The thing with a spender, as I was, is that we really need a saver to balance us out. To help us rationalise our spending decisions and say no. I have never ever had this person in my life. I have never had anyone to stop me making rash, expensive, risky decisions. Funnily enough now, my kids do this. They rationalise my decisions and say no mummy that £1,600 Prada bag is half a holiday. Good point DJ. I took it back, yes, I bought a bag for £1,600, but I took it back.
By the age of 40 I had three small boys who were 10, 8 and 5. My business was doing okay but I had £16k of credit card debt, I could not afford the repayments.

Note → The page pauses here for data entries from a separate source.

Relaxed structures: Pnma Ni2Si(001) on Fm-3m BaSe(100)

5 cells of Ni2Si(001) on 4 of BaSe(100), with [100] along [011]; the film is strained by +1.1% and −4.9% in the plane and +1.7% along its normal. The learned potential PET-MAD placed the film on the substrate, for up to three pairs of terminations. DFT then relaxed up to 6 Å on each side of the interface, with the rest of the substrate held and the rest of the film rigid, and the same atoms of each slab alone.

The interface (24 Ba, 80 Ni, 24 Se and 40 Si atoms), relaxed in r2SCAN+rVV10:
168
Lattice="4.6734 0 0 0 18.6937 0 0 0 46.08" pbc="T T F"
Se 0.002 0.005 6.989
Ba 2.339 2.341 7.011
Se 0.002 4.679 6.989
Ba 2.339 7.014 7.011
Se 0.002 9.352 6.989
Ba 2.339 11.687 7.011
Se 0.002 14.026 6.989
Ba 2.339 16.361 7.011
Ba 0.003 0.005 10.241
Se 2.338 2.343 10.247
Ba 0.003 4.679 10.241
Se 2.338 7.017 10.247
Ba 0.003 9.352 10.241
Se 2.338 11.69 10.247
Ba 0.003 14.026 10.241
Se 2.338 16.363 10.247
Se 0 0 13.562
Ba 2.337 2.337 13.562
Se 0 4.673 13.562
Ba 2.337 7.01 13.562
Se 0 9.347 13.562
Ba 2.337 11.684 13.562
Se 0 14.02 13.562
Ba 2.337 16.357 13.562
Ba 0 0 16.866
Se 2.337 2.337 16.866
Ba 0 4.673 16.866
Se 2.337 7.01 16.866
Ba 0 9.347 16.866
Se 2.337 11.684 16.866
Ba 0 14.02 16.866
Se 2.337 16.357 16.866
Ba 2.334 2.325 20.101
Se 4.668 4.661 20.108
Ba 2.331 6.965 20.144
Ba 2.331 16.378 20.143
Se 4.668 18.682 20.108
Se 4.663 9.361 20.241
Ba 2.325 11.672 20.215
Se 4.663 13.982 20.239
Se 2.318 2.312 23.25
Se 2.306 6.778 23.315
Se 2.307 16.539 23.313
Ba 0.004 0.077 23.44
Ba 0.003 4.549 23.44
Ba 4.673 9.129 23.579
Ba 0 14.191 23.578
Se 2.209 11.657 23.87
Ni 2.232 2.305 25.604
Ni 2.236 6.127 25.626
Ni 2.235 17.177 25.625
Ni 2.265 9.944 25.737
Ni 2.264 13.361 25.737
Si 3.218 0.404 26.372
Si 3.219 4.206 26.371
Si 3.265 7.99 26.376
Si 3.264 15.314 26.377
Si 3.467 11.652 26.477
Ni 0.862 0.419 26.765
Ni 0.862 4.19 26.764
Ni 0.902 7.955 26.756
Ni 0.901 15.347 26.756
Ni 0.964 11.651 26.873
Ni 3.998 2.305 27.466
Ni 4.017 6.083 27.472
Ni 4.016 17.22 27.473
Ni 4.068 9.777 27.571
Ni 4.068 13.526 27.571
Si 1.569 2.304 27.906
Si 1.576 6.048 27.911
Si 1.576 17.253 27.911
Si 1.617 9.759 27.987
Si 1.617 13.543 27.988
Ni 2.74 0.428 28.661
Ni 2.74 4.18 28.661
Ni 2.751 7.895 28.68
Ni 2.749 11.651 28.701
Ni 2.751 15.407 28.68
Ni 0.406 0.438 29.231
Ni 0.406 4.168 29.231
Ni 0.413 7.905 29.235
Ni 0.413 15.395 29.235
Ni 0.409 11.65 29.289
Si 3.907 2.303 29.836
Si 3.914 6.032 29.844
Si 3.914 17.267 29.844
Si 3.918 9.773 29.892
Si 3.918 13.527 29.893
Ni 1.691 2.304 30.289
Ni 1.691 6.037 30.291
Ni 1.7 9.771 30.317
Ni 1.7 13.529 30.317
Ni 1.691 17.264 30.291
Ni 3.324 0.435 31.113
Ni 3.324 4.169 31.113
Ni 3.324 7.898 31.121
Ni 3.315 11.649 31.136
Ni 3.323 15.4 31.122
Si 1.091 0.434 31.541
Si 1.091 4.173 31.541
Si 1.091 7.912 31.541
Si 1.091 11.651 31.541
Si 1.091 15.389 31.541
Ni 4.614 2.299 32.188
Ni 4.614 6.038 32.188
Ni 4.614 9.777 32.188
Ni 4.614 13.515 32.188
Ni 4.614 17.254 32.188
Ni 2.277 2.301 32.789
Ni 2.277 6.04 32.789
Ni 2.277 9.778 32.789
Ni 2.277 13.517 32.789
Ni 2.277 17.256 32.789
Si 3.426 0.436 33.436
Si 3.426 4.175 33.436
Si 3.426 7.913 33.436
Si 3.426 11.652 33.436
Si 3.426 15.391 33.436
Ni 0.986 0.42 33.869
Ni 0.986 4.159 33.869
Ni 0.986 7.897 33.869
Ni 0.986 11.636 33.869
Ni 0.986 15.375 33.869
Ni 4.072 2.298 34.653
Ni 4.072 6.037 34.653
Ni 4.072 9.776 34.653
Ni 4.072 13.515 34.653
Ni 4.072 17.253 34.653
Si 1.634 2.294 35.11
Si 1.634 6.032 35.11
Si 1.634 9.771 35.11
Si 1.634 13.51 35.11
Si 1.634 17.249 35.11
Ni 2.796 0.426 35.735
Ni 2.796 4.165 35.735
Ni 2.796 7.904 35.735
Ni 2.796 11.643 35.735
Ni 2.796 15.381 35.735
Ni 0.464 0.425 36.299
Ni 0.464 4.164 36.299
Ni 0.464 7.903 36.299
Ni 0.464 11.641 36.299
Ni 0.464 15.38 36.299
Si 3.959 2.296 36.965
Si 3.959 6.034 36.965
Si 3.959 9.773 36.965
Si 3.959 13.512 36.965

I had a lightning bulb moment after my 40th birthday holiday/party and made it my mission to pay off that debt. This was the start of my financial revolution.
And I went public with it, until that point, I had been hiding my debt from my building readership and followers on Mrs Mummypenny. I starter to document my debt repayment journey, sharing the ups and down of the two-year progress.
I intended to pay off the £16k in 16 months. That was totally unrealistic. Summer holidays got me, my income went down being self employed and the costs of looking after three children for six weeks went up.
From 2015 to 2017 I worked like a dog to increase my income and save as much money as possible to pay off that debt. And by April 2019 I did. And I wrote about it for The Financial Times and The Sun, check out the difference in stories!
I was back in control of my finances and my life. I had another epiphany. That my marriage was over, we were different people to when we met aged 27. This was June 2019, when it ended. Divorce proceedings were started straight away, although he refused to leave the house until finance had been agreed and money transferred. Those ten months were officially ground zero, too difficult to talk about.
By March of 2020 the money side of the divorce had been agreed. I was staying in the house and buying him out for £110k. I extended my mortgage with Santander, thank you, thank you Trussle for sorting out the re-mortgage and Santander for lending me the money. It all happened three days before lockdown.
And then we went into lockdown. I had a huge mortgage that felt a little uncomfortable when I said the number I owed out loud. But my business was doing well, and lockdown ended up being a successful time for a personal finance expert. My business grew significantly, my profile grew, I started doing lots more TV, Radio and Newspaper work which then drives well paid corporate work.
I began moving towards financial stability and my journey towards independence. I had a solid emergency fund in place of three months essential expenses. At least 12k a year went into my pension plus money into my S&S ISA. I paid off my balloon payment on my hybrid car and was outright owner in September 2021. I was officially consumer debt free in September 2021.
2022 and 2023 have been the best years of my life. I am happy. My boys are happy, not without difficulties of divorce, but generally happy. I have amazing friends who have supported me 100% throughout the last few challenging years and my whole life. I have a business that I love and brings me happiness every day. And my love life, well it’s been a dating journey with ups and downs and fun.
I am pleased to report that I am well on my way towards financial freedom. And I have found my personal finance way. I relearnt everything and am living proof that you can go in the wrong direction, but then right yourself, if you are prepared to make some big changes and big decisions. Believe in yourself, do what you love and don’t let anyone stop you or reign you in.